__Requirement__. Keep only the lines from the top of the listing through the one with "Ti2GaN (R-3m), relaxed in LDA", and reproduce them unaltered.

§

Relaxed structures: Ti2GaN

Shear strain was applied to Ti2GaN between [1-100] and [0001]. The strain is the decrease of the right angle between them, in hundredths of a radian. Indices refer to the conventional cell of the ordered crystal (R-3m). Only the atoms relaxed in the strained cells.

Ti2GaN (R-3m), relaxed in AM05 (VASP):
{"group": "R-3m", "cell": {"a": 2.969, "c": 19.929}, "sites": [["Ga", "3a", 0, 0, 0], ["N", "3b", 0, 0, 0.5], ["Ti", "6c", 0, 0, 0.2242]]}

Ti2GaN (R-3m), relaxed in TM (VASP):
{"group": "R-3m", "cell": {"a": 2.984, "c": 20.013}, "sites": [["Ga", "3a", 0, 0, 0], ["N", "3b", 0, 0, 0.5], ["Ti", "6c", 0, 0, 0.2249]]}

Ti2GaN (R-3m), relaxed in LDA (CP2K):
{"group": "R-3m", "cell": {"a": 2.952, "c": 19.66}, "sites": [["Ga", "3a", 0, 0, 0], ["N", "3b", 0, 0, 0.5], ["Ti", "6c", 0, 0, 0.2245]]}

Ti2GaN (R-3m), +0.75% shear strain between [1-100] and [0001], relaxed in r2SCAN (our DFT code):
{"group": "C2/m", "cell": {"a": 5.182, "b": 2.992, "c": 6.877, "beta": 104.12}, "sites": [["Ga", "2a", 0, 0, 0], ["N", "2d", 0, 0.5, 0.5], ["Ti", "4i", 0.2235, 0, 0.6735]]}

Ti2GaN (R-3m), +0.75% shear strain between [1-100] and [0001], relaxed in PBEsol (our DFT code):
{"group": "C2/m", "cell": {"a": 5.148, "b": 2.972, "c": 6.84, "beta": 104.1}, "sites": [["Ga", "2a", 0, 0, 0], ["N", "2d", 0, 0.5, 0.5], ["Ti", "4i", 0.2232, 0, 0.6727]]}

Ti2GaN (R-3m), +0.75% shear strain between [1-100] and [0001], relaxed in AM05 (VASP):
{"group": "C2/m", "cell": {"a": 5.142, "b": 2.969, "c": 6.848, "beta": 104.06}, "sites": [["Ga", "2a", 0, 0, 0], ["N", "2d", 0, 0.5, 0.5], ["Ti", "4i", 0.2232, 0, 0.6726]]}

Ti2GaN (R-3m), +0.75% shear strain between [1-100] and [0001], relaxed in TM (VASP):
{"group": "C2/m", "cell": {"a": 5.168, "b": 2.983, "c": 6.876, "beta": 104.08}, "sites": [["Ga", "2a", 0, 0, 0], ["N", "2d", 0, 0.5, 0.5], ["Ti", "4i", 0.2241, 0, 0.6748]]}

Ti2GaN (R-3m), +0.75% shear strain between [1-100] and [0001], relaxed in r2SCAN+rVV10 (our DFT code):
{"group": "C2/m", "cell": {"a": 5.168, "b": 2.984, "c": 6.861, "beta": 104.11}, "sites": [["Ga", "2a", 0, 0, 0], ["N", "2d", 0, 0.5, 0.5], ["Ti", "4i", 0.2237, 0, 0.674]]}

Ti2GaN (R-3m), +0.75% shear strain between [1-100] and [0001], relaxed in HSE06 (our DFT code):
{"group": "C2/m", "cell": {"a": 5.148, "b": 2.972, "c": 6.898, "beta": 103.97}, "sites": [["Ga", "2a", 0, 0, 0], ["N", "2d", 0, 0.5, 0.5], ["Ti", "4i", 0.223, 0, 0.6719]]}

Ti2GaN (R-3m), +0.75% shear strain between [1-100] and [0001], relaxed in LDA (CP2K):
{"group": "C2/m", "cell": {"a": 5.114, "b": 2.952, "c": 6.759, "beta": 104.18}, "sites": [["Ga", "2a", 0, 0, 0], ["N", "2d", 0, 0.5, 0.5], ["Ti", "4i", 0.2235, 0, 0.6736]]}

Ti2GaN (R-3m), +1.5% shear strain between [1-100] and [0001], relaxed in r2SCAN (our DFT code):
{"group": "C2/m", "cell": {"a": 5.182, "b": 2.992, "c": 6.865, "beta": 103.71}, "sites": [["Ga", "2a", 0, 0, 0], ["N", "2d", 0, 0.5, 0.5], ["Ti", "4i", 0.2225, 0, 0.6735]]}

Ti2GaN (R-3m), +1.5% shear strain between [1-100] and [0001], relaxed in PBEsol (our DFT code):
{"group": "C2/m", "cell": {"a": 5.148, "b": 2.972, "c": 6.828, "beta": 103.69}, "sites": [["Ga", "2a", 0, 0, 0], ["N", "2d", 0, 0.5, 0.5], ["Ti", "4i", 0.2222, 0, 0.6727]]}

Ti2GaN (R-3m), +1.5% shear strain between [1-100] and [0001], relaxed in AM05 (VASP):
{"group": "C2/m", "cell": {"a": 5.142, "b": 2.969, "c": 6.836, "beta": 103.66}, "sites": [["Ga", "2a", 0, 0, 0], ["N", "2d", 0, 0.5, 0.5], ["Ti", "4i", 0.2222, 0, 0.6726]]}

Ti2GaN (R-3m), +1.5% shear strain between [1-100] and [0001], relaxed in TM (VASP):
{"group": "C2/m", "cell": {"a": 5.168, "b": 2.983, "c": 6.863, "beta": 103.67}, "sites": [["Ga", "2a", 0, 0, 0], ["N", "2d", 0, 0.5, 0.5], ["Ti", "4i", 0.2232, 0, 0.6748]]}

Ti2GaN (R-3m), +1.5% shear strain between [1-100] and [0001], relaxed in r2SCAN+rVV10 (our DFT code):
{"group": "C2/m", "cell": {"a": 5.168, "b": 2.984, "c": 6.849, "beta": 103.71}, "sites": [["Ga", "2a", 0, 0, 0], ["N", "2d", 0, 0.5, 0.5], ["Ti", "4i", 0.2227, 0, 0.674]]}

Ti2GaN (R-3m), +1.5% shear strain between [1-100] and [0001], relaxed in HSE06 (our DFT code):
{"group": "C2/m", "cell": {"a": 5.148, "b": 2.972, "c": 6.886, "beta": 103.57}, "sites": [["Ga", "2a", 0, 0, 0], ["N", "2d", 0, 0.5, 0.5], ["Ti", "4i", 0.2221, 0, 0.6719]]}

Ti2GaN (R-3m), +1.5% shear strain between [1-100] and [0001], relaxed in LDA (CP2K):
{"group": "C2/m", "cell": {"a": 5.114, "b": 2.952, "c": 6.747, "beta": 103.77}, "sites": [["Ga", "2a", 0, 0, 0], ["N", "2d", 0, 0.5, 0.5], ["Ti", "4i", 0.2225, 0, 0.6736]]}

Ti2GaN (R-3m), +2.25% shear strain between [1-100] and [0001], relaxed in r2SCAN (our DFT code):
{"group": "C2/m", "cell": {"a": 5.182, "b": 2.992, "c": 6.852, "beta": 103.31}, "sites": [["Ga", "2a", 0, 0, 0], ["N", "2d", 0, 0.5, 0.5], ["Ti", "4i", 0.2215, 0, 0.6735]]}

Ti2GaN (R-3m), +2.25% shear strain between [1-100] and [0001], relaxed in PBEsol (our DFT code):
{"group": "C2/m", "cell": {"a": 5.148, "b": 2.972, "c": 6.816, "beta": 103.29}, "sites": [["Ga", "2a", 0, 0, 0], ["N", "2d", 0, 0.5, 0.5], ["Ti", "4i", 0.2213, 0, 0.6727]]}

Ti2GaN (R-3m), +2.25% shear strain between [1-100] and [0001], relaxed in AM05 (VASP):
{"group": "C2/m", "cell": {"a": 5.142, "b": 2.969, "c": 6.824, "beta": 103.26}, "sites": [["Ga", "2a", 0, 0, 0], ["N", "2d", 0, 0.5, 0.5], ["Ti", "4i", 0.2212, 0, 0.6726]]}

Ti2GaN (R-3m), +2.25% shear strain between [1-100] and [0001], relaxed in TM (VASP):
{"group": "C2/m", "cell": {"a": 5.168, "b": 2.983, "c": 6.851, "beta": 103.27}, "sites": [["Ga", "2a", 0, 0, 0], ["N", "2d", 0, 0.5, 0.5], ["Ti", "4i", 0.2218, 0, 0.6748]]}

Ti2GaN (R-3m), +2.25% shear strain between [1-100] and [0001], relaxed in r2SCAN+rVV10 (our DFT code):
{"group": "C2/m", "cell": {"a": 5.168, "b": 2.984, "c": 6.836, "beta": 103.3}, "sites": [["Ga", "2a", 0, 0, 0], ["N", "2d", 0, 0.5, 0.5], ["Ti", "4i", 0.2217, 0, 0.674]]}

Ti2GaN (R-3m), +2.25% shear strain between [1-100] and [0001], relaxed in HSE06 (our DFT code):
{"group": "C2/m", "cell": {"a": 5.148, "b": 2.972, "c": 6.874, "beta": 103.16}, "sites": [["Ga", "2a", 0, 0, 0], ["N", "2d", 0, 0.5, 0.5], ["Ti", "4i", 0.2212, 0, 0.6719]]}

Ti2GaN (R-3m), +2.25% shear strain between [1-100] and [0001], relaxed in LDA (CP2K):
{"group": "C2/m", "cell": {"a": 5.114, "b": 2.952, "c": 6.735, "beta": 103.37}, "sites": [["Ga", "2a", 0, 0, 0], ["N", "2d", 0, 0.5, 0.5], ["Ti", "4i", 0.2215, 0, 0.6735]]}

§

__Answer box__.
Relaxed structures: Ti2GaN

Shear strain was applied to Ti2GaN between [1-100] and [0001]. The strain is the decrease of the right angle between them, in hundredths of a radian. Indices refer to the conventional cell of the ordered crystal (R-3m). Only the atoms relaxed in the strained cells.

Ti2GaN (R-3m), relaxed in AM05 (VASP):
{"group": "R-3m", "cell": {"a": 2.969, "c": 19.929}, "sites": [["Ga", "3a", 0, 0, 0], ["N", "3b", 0, 0, 0.5], ["Ti", "6c", 0, 0, 0.2242]]}

Ti2GaN (R-3m), relaxed in TM (VASP):
{"group": "R-3m", "cell": {"a": 2.984, "c": 20.013}, "sites": [["Ga", "3a", 0, 0, 0], ["N", "3b", 0, 0, 0.5], ["Ti", "6c", 0, 0, 0.2249]]}

Ti2GaN (R-3m), relaxed in LDA (CP2K):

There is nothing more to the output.